The reordering of religion and the sundering of the social unity that it had once provided to European culture was the most significant development of the sixteenth century. It is impossible to understand the time without taking a look at this. Religion was not a matter of personal preference or opinion; it was the very basis of society.
The Pre-Reform: Society Awakens
The rediscovery of the learning of the ancient world, the printing press, and all the other forces that came together to create the Renaissance also affected the Church. At the end of the fifteenth century and the beginning of the sixteenth, Christian humanists sought to apply the new style of scholarship to the study of scriptures in their original languages and to return to the first principles of their religion. In the interests of spreading religious understanding, they began to translate the Bible into the vernacular languages. The end of the fifteenth century saw a popular spiritual revival of a more mystical nature as well. The Renaissance belief in the "perfectibility of man" made people less content with things as they were, and more interested in improving them in the here and now.
Corruption of the Church
No one could argue that the church was not corrupt: holding vast wealth, exercising enormous political power and waging war, it was administered by holders of patronage positions that had more interest in lining their pockets than in promoting the welfare of their "flocks". The Christian humanists criticized these all-too-human failings, while striving for a purer church.
Martin Luther
In 1517, a dispute about who was entitled to a cut of the revenues generated by papal indulgence sellers provoked the controversy that led the Augustinian monk, Martin Luther, to nail his 95 theses to the church door at Wittenberg. The upshot of Luther's theses was that Christians are saved by faith, and faith alone, and that no amount of works (including the purchase of indulgences) made any difference at all. The Pope, Leo X, was a fairly easy going fellow, not inclined to vigorously prosecute this first appearance of heresy and he thought it could be worked out diplomatically.

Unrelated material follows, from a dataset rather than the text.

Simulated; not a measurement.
{"formula": "Mn5S6", "space_group": "C2/m", "property": "Bader charges", "method": {"name": "r²SCAN, with Bader's analysis of the density", "program": "our DFT code", "known_error": "In our tests on over 100 crystals, our DFT code's and VASP's mean charges of an element differed by 0.01 e in the median, and by about 0.3 e at most, in perchlorates, where our DFT code's match a calculation with all the electrons."}, "notes": ["A Bader charge is not an oxidation state: in a salt it's usually smaller, and in an alloy it also counts how the atoms share the space.", "Our own script averages the atoms' charges, and gives any maximum of the density on a bond between two like atoms of a non-metal or metalloid to those atoms.", "Electrons between the atoms, as in an electride, count as an atom's unless the density has a maximum there.", "The remaining notes are on the crystal's structure and ground state.", "Without a U, r²SCAN can turn an insulating sulfide or selenide with moments into a metal, as r²SCAN did GaV₄S₈ in our tests, though most such metals had no gap in HSE06 either.", "r²SCAN can give a metal moments that are too large, or that the real one lacks, and can choose the wrong order.", "r²SCAN's large moments on Mn made several metals' volumes over 5% too large in our tests."], "caution": "The crystal's structure or ground state is in some doubt; see the notes after the results.", "values": {"mean_charges_e": {"Mn": 1.32, "S": -1.1}, "mean_basin_volumes_Å3": {"Mn": 10.6, "S": 23.7}}, "structure": {"cell": {"a": 6.222, "b": 10.768, "c": 6.205, "beta": 109.96}, "sites": [["Mn", "2a", 0, 0, 0], ["Mn", "4g", 0, 0.3327, 0], ["Mn", "4h", 0, 0.1669, 0.5], ["S", "4i", 0.2418, 0, 0.7582], ["S", "8j", 0.2444, 0.1723, 0.2485]], "relaxed_in": "r²SCAN", "starting_structure": "a calculated one from the Alexandria database"}, "ground_state": {"method": "r²SCAN", "program": "our DFT code", "energy_above_hull_meV_per_atom": 31, "magnetic_order": "antiferromagnetic"}, "notes_on_the_results": {"notes": ["The remaining notes are on the crystal's structure and ground state.", "In its magnetic order, a distortion strains the crystal by up to 0.6% and shifts atoms by up to 0.02 Å, which is averaged out in the structure that is given."]}, "run_times": {"this_property": ["Our DFT code, r²SCAN single point with Bader charges (22 atoms, 256 k-points, spin-polarised): 2.5 min on 16 vCPUs (Intel Xeon)."]}}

As it turns out, it could not. Luther was not immediately burnt for a heretic; he was allowed to present his case in court and had a powerful effect on the populace. He also had a powerful patron and protector in the Elector of Saxony, who shielded him from the ecclesiastical authorities. In addition, the media explosion brought on by the printing press spread his message much further than it otherwise might have gone, and made him the focus for all sorts of religious, spiritual, political, and economic discontent. The right to read and interpret scripture lead to the throwing off of the chains of papal and ecclesiastical authority; and taking this to mean political and economic freedom as well, there were widespread revolts among the German peasantry. This horrified Luther and many of the civil powers.
It was not the desire of the intellectual reformers to challenge civil authority, but it was a consequence.
The Council of Trent
Eventually the church mobilized itself to deal with splintering of its authority and held the Council of Trent. It was the purpose of this council to try to define a common ground of belief and practice for all Christians, and to attempt to heal the schism. It opened in 1545 and met for 18 years, during which it healed nothing.
The Counter-Reformation
The Council of Trent did try to address some of the abuses of the church, calling for a more effective, educated, and involved clergy.
The Protestants
Protestantism in France had more appeal in the towns than in the countryside. In the towns, artisans and learned professionals made up a disproportionate number of the Huguenots (when and why this term was coined for French Protestants is unknown). They were overwhelmingly more literate than the general population, which was important for a religion that so strongly emphasized bible study. Members of new trades like printing and bookselling, as well as newly prestigious trades like painting and gold-smithing, and new manufacturing technologies like silk-making were more likely to take to Protestantism than members of older, more tradition-bound trades. As a whole, these were artisans with more education, independence, and entrepreneurial spirit than average.
French Protestantism would never have amounted to the potent social force it became if it had remained a religion of artisans. In the 1550s and 1560s, large numbers of noble elites were attracted to it. Very often, these decision-makers were reached through the influence of their mothers and wives.